**** PASSAGE TO READ ****

Respondent has met the burden of production, and petitioner acted negligently, with respect to the claimed Schedule C and Schedule E deductions because he failed to maintain adequate records to substantiate these deductions. [*20] However, respondent has not met the burden of production, and petitioner is therefore not liable, for a penalty resulting from the discharge of indebtedness income respondent determined for 2008. This is in accordance with our previous finding that petitioner had no discharge of indebtedness income for 2008.

Pursuant to section 6664(c)(1), accuracy-related penalties under section 6662 do not apply to any portion of an underpayment for which a taxpayer establishes that he or she: (1) had reasonable cause; and (2) acted in good faith. Dunlap v. Commissioner, T.C. Memo. 2012-126, slip op. at 69. Whether a taxpayer has acted with reasonable cause and in good faith depends on the pertinent facts and circumstances, including efforts to assess the proper tax liability, the taxpayer's knowledge and experience, and the extent to which the taxpayer relied on the advice of a tax professional. Sec. 1.6664-4(b)(1), Income Tax Regs. "Generally, the most important factor is the extent of the taxpayer's effort to assess the taxpayer's proper tax liability." Id.

Although petitioner claims to have followed the advice given to him by his tax adviser, he has made no attempt to establish that the reliance was reasonable. See Freytag v. Commissioner, 89 T.C. 849, 888 (1987), aff'd on another issue, 904 F.2d 1011 (5th Cir. 1990), aff'd, 501 U.S. 868 (1991); sec. 1.6664-4(b)(1), Income Tax Regs. We have previously held that

[*21] for a taxpayer to rely reasonably upon advice so as possibly to negate a section 6662(a) accuracy-related penalty determined by the Commissioner, the taxpayer must prove * * * that the taxpayer meets each requirement of the following three-prong test: (1) The adviser was a competent professional who had sufficient expertise to justify reliance, (2) the taxpayer provided necessary and accurate information to the adviser, and (3) the taxpayer actually relied in good faith on the adviser's judgment.

Neonatology Assocs., P.A. v. Commissioner
, 115 T.C. 43, 99 (2000), aff'd, 299 F.3d 221 (3d Cir. 2002). Petitioner has failed to prove that he satisfied any of these three requirements.

While petitioner testified that he had used the same accountant for many years and supplied all relevant information, he failed to introduce any evidence regarding the accountant's expertise or showing that he actually supplied the accountant with necessary and accurate information. Petitioner testified that he discussed his partnership agreements with the accountant, although that seems unlikely given the fact that he did not account for the partnerships on his 2007 and 2008 tax returns. Petitioner made no other argument that he acted with reasonable cause and in good faith. Considering the facts, we hold petitioner is liable for the 20% accuracy-related penalty with respect to those deficiencies for which we have previously found him to be liable. [*22] VII. Section 6651(a)(1) Failure To File Addition to Tax for 2008

Section 6651(a)(1) provides for an addition to tax for failure to timely file Federal income tax returns (determined with regard to any extension of time for payment) unless the taxpayer shows that such failure was due to reasonable cause and not willful neglect. Mendes v. Commissioner, 121 T.C. 308, 320 (2003). Regarding the amount of the addition to tax, section 6651(a)(1) provides that "there shall be added to the amount required to be shown as tax on such return 5 percent of the amount of such tax if the failure is for not more than 1 month, with an additional 5 percent for each additional month or fraction thereof during which such failure continues, not exceeding 25 percent in the aggregate".

****

Use the tax court opinion to answer these questions.
1. Under section 6664(c)(1), what two things must a taxpayer establish for accuracy-related penalties not to apply to a portion of an underpayment?
2. On which years' tax returns did petitioner not account for the partnerships?
3. What is the maximum aggregate percentage for the addition to tax under section 6651(a)(1)?

**** DATASET ENTRIES ****

We ran r2SCAN+rVV10 on ordered W0.75Mo0.25Te1.5Se0.5 (P-6m2) and found that its B/G is 1.29, its speed of longitudinal sound waves is 3.13 km/s, its v_t is 1.93 km/s, its v_m is 2.13 km/s, its T_Debye is 219 K and its amorphous limit of the lattice thermal conductivity is 0.46 W/mK.

We ran r2SCAN+rVV10 shifted to the HSE06 gap on C24H16Cl2CuN2O4 (P-1) and found that its direct absorption onset at α = 1 μm⁻¹ is 4.17 eV, its theoretical blueshift of the absorption onset from the bandgap is 1.14 eV, its direct absorption onset at α = 10 μm⁻¹ is 4.86 eV, its α at 589 nm (direct transitions only) is 0.00 per μm and its ideal solar cell efficiency η (thickness L = 0.5 μm, direct absorption) is 0.2 %.

We ran DFT (r2SCAN) on ZrTi3Ru2 (P4/mmm) and found that its zz component of the Zr electric-field-gradient tensor in its principal axis system is -1.48 ×10²¹ V/m², its EFG asymmetry parameter η at the Zr site is 0.00, its modulus of the zirconium nuclear quadrupole coupling e²Qq/h is 6.30 MHz and its highest Zr NQR frequency is 1.89 MHz.

When C12H20N2O (P21) is calculated with r2SCAN+rVV10 shifted to the HSE06 gap, the direct absorption onset at α = 1 μm⁻¹ is 4.26 eV, the theoretical blueshift of the absorption onset from the bandgap is 0.03 eV, the direct absorption onset at α = 10 μm⁻¹ is 4.38 eV, the α at 589 nm (direct transitions only) is 0.00 per μm and the ideal solar cell efficiency η (thickness L = 0.5 μm, direct absorption) is 0.0 %.

When BiPd2 (Cmc21) is calculated with DFT (r2SCAN), the plasma frequency ω_p is 2.95 eV, the v_F,rms is 4.77 ×10⁵ m/s, the ρ_0λ product is 28.7 ×10⁻¹⁶ Ω m², the minimum unscreened plasma frequency is 2.90 eV, the highest plasma frequency ω_p in any direction is 3.01 eV and the product of bulk resistivity and mean free path (ρ_0λ) along the optimal axis is 27.3 ×10⁻¹⁶ Ω m².

When Au4MgSc2La (R-3m) is calculated with DFT (r2SCAN), the L* value is 80, the colour parameter a* is 5, the CIELAB yellow-blue coordinate b* is 11 and the CIELAB chroma is 12.

We ran DFT (r2SCAN) on NiNb3 (Cmmm) and found that its DOS at E_F is 0.81 per eV per atom.

When InCo4Ti3 (R-3m) is calculated with DFT (r2SCAN), the Im ε_inter at ħω = 3 eV is 27 and the Im ε_inter at ħω = 5 eV is 8.7.

When ZrCu2Bi2O4S2 (I4/mmm) is calculated with DFT (r2SCAN), the DOS effective mass m_d* of the conduction band is 0.31 mₑ, the effective density of states in the conduction band at room temperature is 4.3e+18 per cm³, the gap to the next-higher conduction band is 0.85 eV, the hole mass is 1.0 mₑ, the hole density-of-states effective mass is 3.1 mₑ and the valence-band effective DOS at room temperature is 1.4e+20 per cm³.

We ran r2SCAN+rVV10 shifted to the HSE06 gap on KRhBr4 (C2/c) and found that its direct absorption onset at α = 1 μm⁻¹ is 2.95 eV, its theoretical blueshift of the absorption onset from the bandgap is 0.10 eV, its direct absorption onset at α = 10 μm⁻¹ is 3.09 eV, its α at 589 nm (direct transitions only) is 0.00 per μm and its ideal solar cell efficiency η (thickness L = 0.5 μm, direct absorption) is 5.0 %.

When GaTm3O6 (Cmc21) is calculated with DFT (r2SCAN), the shortest Ga–O bond length is 1.83 Å and the shortest Tm–O bond length is 2.15 Å.

We ran r2SCAN+rVV10 shifted to the HSE06 gap on ordered Rb1.5K0.5USe3 (C2/m) and found that its 589 nm refractive index for polarization 15° off the c-axis is 2.09, its refractive index n at 32° from [100] (λ = 589 nm) is 2.30 and its n (E ∥ b, λ = 589 nm) is 2.33.

We ran DFT (r2SCAN) on SnTi3O (Pm-3m) and found that its rigidity modulus is 75.6 GPa, its modulus of elasticity is 191 GPa, its Poisson's ratio σ is 0.27, its density is 6.21 g/cm^3, its K is 136 GPa and its elastic anisotropy (universal index) is 0.00.

We ran DFT (r2SCAN) on GaRu2La6 (C2/m) and found that its real part of the dielectric constant at a wavelength of 633 nm is 0.70 and its imaginary dielectric function ε_2(633 nm) is 25.

When UScS3 (Cmcm) is calculated with DFT (r2SCAN), the hole effective mass along b is 0.86 mₑ, the hole mass along the a-axis is 1.4 mₑ and the hole effective mass along the c axis is 2.0 mₑ.

When Y7La (Fm-3m) is calculated with DFT (r2SCAN), the volume is 34 Å³ per atom.

We ran r2SCAN+rVV10 on PtRh2Te6 (P-31m) (remark: metallic, and in good metals electrons carry most of the heat) and found that its B/G is 2.12, its speed of longitudinal sound waves is 3.32 km/s, its v_t is 1.78 km/s, its v_m is 1.99 km/s, its T_Debye is 205 K and its amorphous limit of the lattice thermal conductivity is 0.46 W/mK.

When C18H24CuN6O10 (P-1) is calculated with r2SCAN+rVV10, the shortest H–O bond length is 0.97 Å, the shortest H–C bond length is 1.08 Å, the shortest C–O bond length is 1.25 Å, the shortest N–C bond length is 1.30 Å, the minimum C–C interatomic distance is 1.38 Å and the shortest N–Cu bond length is 1.96 Å.

We ran DFT (r2SCAN) on W2AlCuO8 (P2/c) and found that its O 2p PDOS per atom integrated over occupied states is 4.9 and its band center ε_2p − E_VBM of occupied O states is -5.54 eV.

We ran DFT (r2SCAN) on AlPd6La2 (P-3m1) and found that its volume is 19 Å³ per atom.

We ran DFT (r2SCAN) on Au2GeTe (R-3m) (remark: metallic, and in good metals electrons carry most of the heat) and found that its B/G is 4.74, its speed of longitudinal sound waves is 3.19 km/s, its v_t is 1.30 km/s, its v_m is 1.47 km/s, its T_Debye is 157 K and its amorphous limit of the lattice thermal conductivity is 0.42 W/mK.

When HgRaF4 (C2/c) is calculated with DFT (r2SCAN), the mean atoms-in-molecules (AIM) basin volume for Ra is 27.9 Å³, the mean atoms-in-molecules (AIM) basin volume for Hg is 20.3 Å³ and the mean atoms-in-molecules (AIM) basin volume for F is 16.2 Å³.

We ran r2SCAN+rVV10 shifted to the HSE06 gap on ZnBaSe2 (Pmc21) and found that its static index of refraction (electronic only) is 2.43, its ε_inf is 5.91, its refractive index at 589 nm is 2.76, its birefringence Δn at long wavelengths is 0.018, its birefringence at 589 nm is 0.077 and its direct absorption onset at α = 1 μm⁻¹ is 2.06 eV.

When ScMnO3 (P21/c) is calculated with r2SCAN+U shifted to the HSE06 gap, the theoretical blueshift of the absorption onset from the bandgap is 0.06 eV, the direct absorption onset at α = 10 μm⁻¹ is 3.31 eV, the α at 589 nm (direct transitions only) is 0.00 per μm and the ideal solar cell efficiency η (thickness L = 0.5 μm, direct absorption) is 12.1 %.

We ran DFT (r2SCAN) on LaAuGa5 (P4/mmm) and found that its shortest Au–Ga bond length is 2.67 Å, its minimum Ga–Ga interatomic distance is 2.84 Å and its shortest La–Ga bond length is 3.09 Å.

When BiPd6Ba12 (Im-3) is calculated with DFT (r2SCAN), the density of states at the Fermi level with spin-orbit coupling is 0.64 per eV per atom.

When Cd3Cs2SiAs4 (C222) is calculated with r2SCAN+rVV10, the valence-band separation E_v1 − E_v2 is 0.02 eV.

When GaRh5Y6 (Immm) is calculated with DFT (r2SCAN), the formation energy is -0.8 eV/atom.

When PuLa3K4O8 (R-3m) is calculated with hybrid DFT (HSE06), the theoretical bandgap energy is 2.6 eV.

When La3Pd3Al (Cmcm) is calculated with DFT (r2SCAN), the reflection dip wavelength λ_dip is 400 nm and the R_min at the reflectivity dip is 39 %.

We ran r2SCAN+rVV10 on Cu7As (Pmmn) and found that its plasma frequency ω_p is 5.93 eV, its v_F,rms is 7.44 ×10⁵ m/s, its ρ_0λ product is 11.2 ×10⁻¹⁶ Ω m², its minimum unscreened plasma frequency is 3.41 eV, its highest plasma frequency ω_p in any direction is 7.27 eV and its product of bulk resistivity and mean free path (ρ_0λ) along the optimal axis is 7.13 ×10⁻¹⁶ Ω m².

We ran DFT (r2SCAN) on MgLa3P2N6 (P-3m1) and found that its optical reflectivity R at 450 nm is 23 %, its optical reflectivity R at 550 nm is 22 %, its optical reflectivity R at 633 nm is 19 % and its optical reflectivity R at 650 nm is 19 %.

****

> **ANSWER TO THIS PROBLEM**:
1. That he or she had reasonable cause and acted in good faith.
2. 2007 and 2008.
3. 25 percent.